SEC Wins Landmark Victory Over Binance as Most Claims Survive in Court

Wellermen Image SEC Crushes Binance in Landmark Win on Core Claims

The SEC just scored a massive courtroom knockout against Binance, with a federal judge in D.C. denying the crypto giant’s motion to dismiss most of the SEC’s lawsuit. This ruling keeps alive charges that Binance ran an unregistered securities exchange, sold billions in unregistered tokens, and misled investors through its U.S. arm—potentially reshaping how crypto platforms operate under U.S. law.

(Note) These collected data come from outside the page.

alpha-dilithium oxide, (110)-oriented surface, 14.7 Å thick film / DFT (PBEsol) (remark: doubtful: it includes the strain energy of another functional's geometry) / surface energy per unit area: 1.01 J/m^2
RhCo [R-3m], (11-20)-oriented surface, 7.9 Å thick film / DFT (PBEsol) (remark: doubtful: it includes the strain energy of another functional's geometry) / surface energy per unit area: 2.57 J/m^2
Ba2HfO4 [I4/mmm], (001)-oriented surface, 13.6 Å thick film / HSE06@PBE / ionization potential: 4.88 eV
diiron arsenide (Fe2As) [P-62m] / revPBE / magnetic moment per atom: 1.05 Bohr magnetons per atom
SnGeSSe3 [Cm], sheet, 2 ML / PBE+D3(BJ) / harmonic average of the effective mass of holes over crystal directions: 0.323 m0
ordered SnS0.5Se1.5 [P3m1], P_S defect, sublattice concentration 1/4 / DFT-LDA (remark: doubtful: it includes the strain energy of another functional's geometry) / substitution energy: 1.56 eV
CsSbO2 [C2/c], (001)-oriented surface, 4.7 Å thick film / MACE-MPA-0 (machine-learned potential) / surface energy per unit area: 0.21 J/m^2
rock salt silver monochloride [Fm-3m], (001)-oriented surface, 10.9 Å thick film / HSE06@PBE / calculated VBM–CBM gap: 2.58 eV [lab value: bulk AgCl (Fm-3m): band gap 3.33 eV]
Ge2SSe [Pmc21], sheet, 1 layer / DFT (PBEsol) / average electron effective mass: 0.27 m0
TaReS2Te2 [Imm2], (110)-oriented surface, 15.3 Å thick film / DFT (PBEsol) / near-Fermi-level density of states (DOS, window half-width ≈ 0.2 eV): 0.460 states/eV per atom
Sr [Im-3m] / PET-OMAD-S (machine-learned potential) / cell volume per atom: 51.1 Å³/atom [lab value: Sr (Fm-3m): volume 56.32 Å³/atom (diffraction)]
Mg2CdZnS4 [P3m1] / DFT (PBE) / frequency of the lowest Γ-point optical mode (negative values denote imaginary frequencies): 37.97 cm^-1 / average high-frequency dielectric constant: 4.936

First-principles data

According to PET-OMat-S (machine-learned potential), Al4FeCr3 [P4/mmm, No. 123] (remark: not the ground state) has a formation energy of -0.09 eV per atom.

Experimentally, VO2 (P42/mnm) has a volume of 9.77 Å³/atom (diffraction). rutile VO2 [P4_2/mnm, No. 136] was studied in HSE12s, where its volume per atom equals 9.6 Å3/atom.

Within HISS, triclinic ZnInGaSe2STe [P1, No. 1] is found to have a volume per atom of 26.7 Å3/atom.

Within HISS, rhombohedral ZnCrF6 [R-3, No. 148] (+2.4% [0001] uniaxial strain) is found to have a volume per atom of 12.8 Å3/atom.

Experiment gives KF (Fm-3m) a volume of 19.11 Å³/atom (diffraction). Within PET-MAD-S 1.6 (machine-learned potential), B1 KF is found to have a volume per atom of 18.8 Å3/atom.

Within r2SCAN meta-GGA, orthorhombic Ba4HfSnO8 [Cmmm, No. 65] is found to have a volume per atom of 16.5 Å3/atom.

Within r2SCAN meta-GGA, cubic Tl4AsBi3 [P-43m, No. 215] is found to have a volume per atom of 38.4 Å3/atom.

hexagonal SrHgSn [P6_3mc, No. 186] was studied in DFT-LDA, where its volume per atom equals 27.0 Å3/atom.

trigonal Pb5Si7 [P3m1, No. 156] was studied in PET-OMAD-S (machine-learned potential) (remark: doubtful: it relaxed to a cell whose proportions differ from the given one's by over 8%), where its volume per atom equals 27.4 Å3/atom.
Sc2MnFeAu8 (I4/mmm) by DFT (LDA) (remark: doubtful: it includes the strain energy of another functional's geometry) => formation energy referenced to the P4/mmm phases of ScMnAu4 and ScFeAu4 1.959 meV/atom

Markets are jittery, with Bitcoin dipping 2% on the news as traders eye tighter SEC grip.

The saga kicked off in June 2023 when the SEC sued Binance Holdings, its CEO Changpeng Zhao (CZ), and affiliates like BAM Trading (which runs Binance.US), alleging a web of violations. Binance allegedly let U.S. users trade on its offshore platform via “VPN giveaways,” operated an unregistered exchange and broker-dealer, and touted tokens like BNB, AXS, and AMP as securities without proper registration. The core legal fight: Do these crypto activities count as securities laws breaches, or does Binance’s global, decentralized pitch shield it?

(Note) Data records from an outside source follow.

DFT results

DFT-HSE06 run on trigonal ordered WSe1.5Te0.5 in P3m1, -3% biaxial strain in the (0001) plane finished: calculated VBM–CBM gap = 1.44 eV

Computed values

Q: What does PET-OMAD-S (machine-learned potential) give for tetragonal ordered Ga$_{0.5}$In$_{0.5}$N in P4/nmm, tetragonal?
A: The ΔE$_{f}$ is 0.1 eV per atom.

Task: estimate the DFT (r2SCAN) result for rhombohedral Ga$_{6}$P$_{5}$As in R3, rhombohedral.
Answer: calculated minimum direct band gap 1.511 eV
DFT results

## AuIn₂Sn₂Sb in R3̄m
rMS-RPBEl results
cell volume per atom: 25.6 Å³ per atom

## In₃Al₂P₂Sb₃ in R3m
r2SCAN results
cell volume per atom: 29.0 Å³ per atom

## Au₂Sn₃In in P6̄m2
SevenNet-l3i5 (machine-learned potential) results
cell volume per atom: 25.3 Å³ per atom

Judge Amy Berman Jackson ruled decisively—no dismissal on eight of 13 claims. She shot down Binance’s “Howey test” defenses, finding the SEC plausibly alleged investment contracts in token sales and operations. Binance lost big on claims of running an unregistered exchange (mishandling billions in assets), broker-dealer ops, and commingling customer funds. Only minor counts like employment violations got tossed. Now, Binance faces full-blown discovery, depositions, and trial risks—CZ personally on the hook too.

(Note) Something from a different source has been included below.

When anti-bixbyite Mg3As2 is calculated with r2SCANh, the V/N is 24 A^3/atom. In experiments on Mg3As2 (Ia-3), the volume is 23.43 Å³/atom (diffraction). When MgIrAs2Se6 in P21 is calculated with r2SCAN+rVV10, the V/N is 23 A^3/atom. We ran r²SCAN on triclinic Cu3BaPSe5 in P1 and found that its V/N is 24 A^3/atom. When triclinic indium oxide In3O5 in P1 is calculated with r²SCAN, the V/N is 13 A^3/atom. We ran r²SCAN on orthorhombic niobium boride Nb5B3 in Cmmm and found that its V/N is 13 A^3/atom. We ran r²SCAN on triclinic lithium molybdenum telluride Li2MoTe3 in P1 and found that its V/N is 28 A^3/atom. We ran r²SCAN on orthorhombic intermetallic CsPbBi in Pnma and found that its V/N is 51 A^3/atom. We ran r²SCAN on CuCoSe2 in R3m (no spin) and found that its V/N is 19 A^3/atom. We ran r²SCAN on orthorhombic zinc vanadium nitride ZnVN2 in Pna21 and found that its V/N is 11 A^3/atom. We ran r2SCAN+rVV10 on orthorhombic gallium tin tantalum oxide GaSnTaO6 in Pna21 and found that its V/N is 11 A^3/atom. We ran r²SCAN on monoclinic indium tungsten oxide In2W2O5 in P21/c and found that its V/N is 15 A^3/atom. We ran r2SCAN+rVV10 on monoclinic VIn2AsSe6 in P21/m and found that its V/N is 25 A^3/atom.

In plain English: Courts are saying crypto isn’t some Wild West anymore—if you’re pooling user funds, listing speculative tokens, and promising gains, you’re likely playing in the SEC’s securities sandbox, no matter your “decentralized” spin.

Crypto markets feel the heat: SEC authority surges, validating its “crypto = securities” crusade and weakening CFTC-commodity defenses for exchanges like Binance.US. DeFi protocols mimicking centralized ops now face copycat suits, while stablecoins and utility tokens risk reclassification—think Tether or USDC next. Traders dump alts tied to Binance ecosystem; exchanges like Coinbase cheer rival clarity but brace for compliance costs. Sentiment sours on offshore hacks, boosting U.S.-regulated plays but throttling global volume.

SEC’s green light spells regulatory winter for non-compliant platforms—time to lawyer up or localize.